Study: “Red” states have higher divorce rates

Study: “Red” states have higher divorce rates January 22, 2014

Details: 

It may seem counterintuitive, but divorce rates are higher in religiously conservative “red” states than “blue” states, despite a Bible-based culture that discourages divorce.

In a new study titled “Red States, Blue States, and Divorce: Understanding the Impact of Conservative Protestantism on Regional Variation in Divorce Rates,” which will be published later this month in the American Journal of Sociology,  demographer and University of Austin professor Jennifer Glass set out to discoverwhy divorce rates would be higher in religious states like Arkansas and Alabama — which boast the second and third highest divorce rates, respectively — but lower in more liberal states like New Jersey and Massachusetts.

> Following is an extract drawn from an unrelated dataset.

[PBEsol] cubic lead hafnate (Pm3̄m): isotropic shear modulus μ (Hill approximation) = 92.80 GPa, VRH-averaged elastic modulus E = 237.8 GPa, elastic stiffness constant C11 = 357.7 GPa, elastic stiffness constant C12 = 93.18 GPa, elastic stiffness constant C44 = 72.97 GPa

It was previously thought that socio-economic hardships in the South were largely to blame for high divorce rates, however Glass and her fellow researchers concluded that the conservative religious culture is in fact a major contributing factor thanks to “the social institutions they create” that “decrease marital stability.”

Specifically, putting pressure on young people to marry sooner, frowning upon cohabitation before marriage, teaching abstinence only sex education and making access to resources like emergency contraception more difficult all result in earlier child bearing ages and less-solid marriages from the get go, Glass writes in the paper.

“It’s surprising,” W. Bradford Wilcox, director of the National Marriage Project, told The Los Angeles Times. “In some contexts in America today, religion is a buffer against divorce. But in the conservative Protestant context, this paper is showing us that it’s not.”

Read the rest. 

But the LA Times also notes:

Wilcox added that the study also showed that more “secularism” – people not adhering to any religious tradition – was also linked to higher rates of divorce.

The nonprofit Council on Contemporary Families, where Glass is a senior scholar, provided a map to illustrate how divorce rates and populations of conservative Protestants overlap. “Young people of every religious belief — or none — are influenced by cultural climate,” it wrote in an announcement on the study.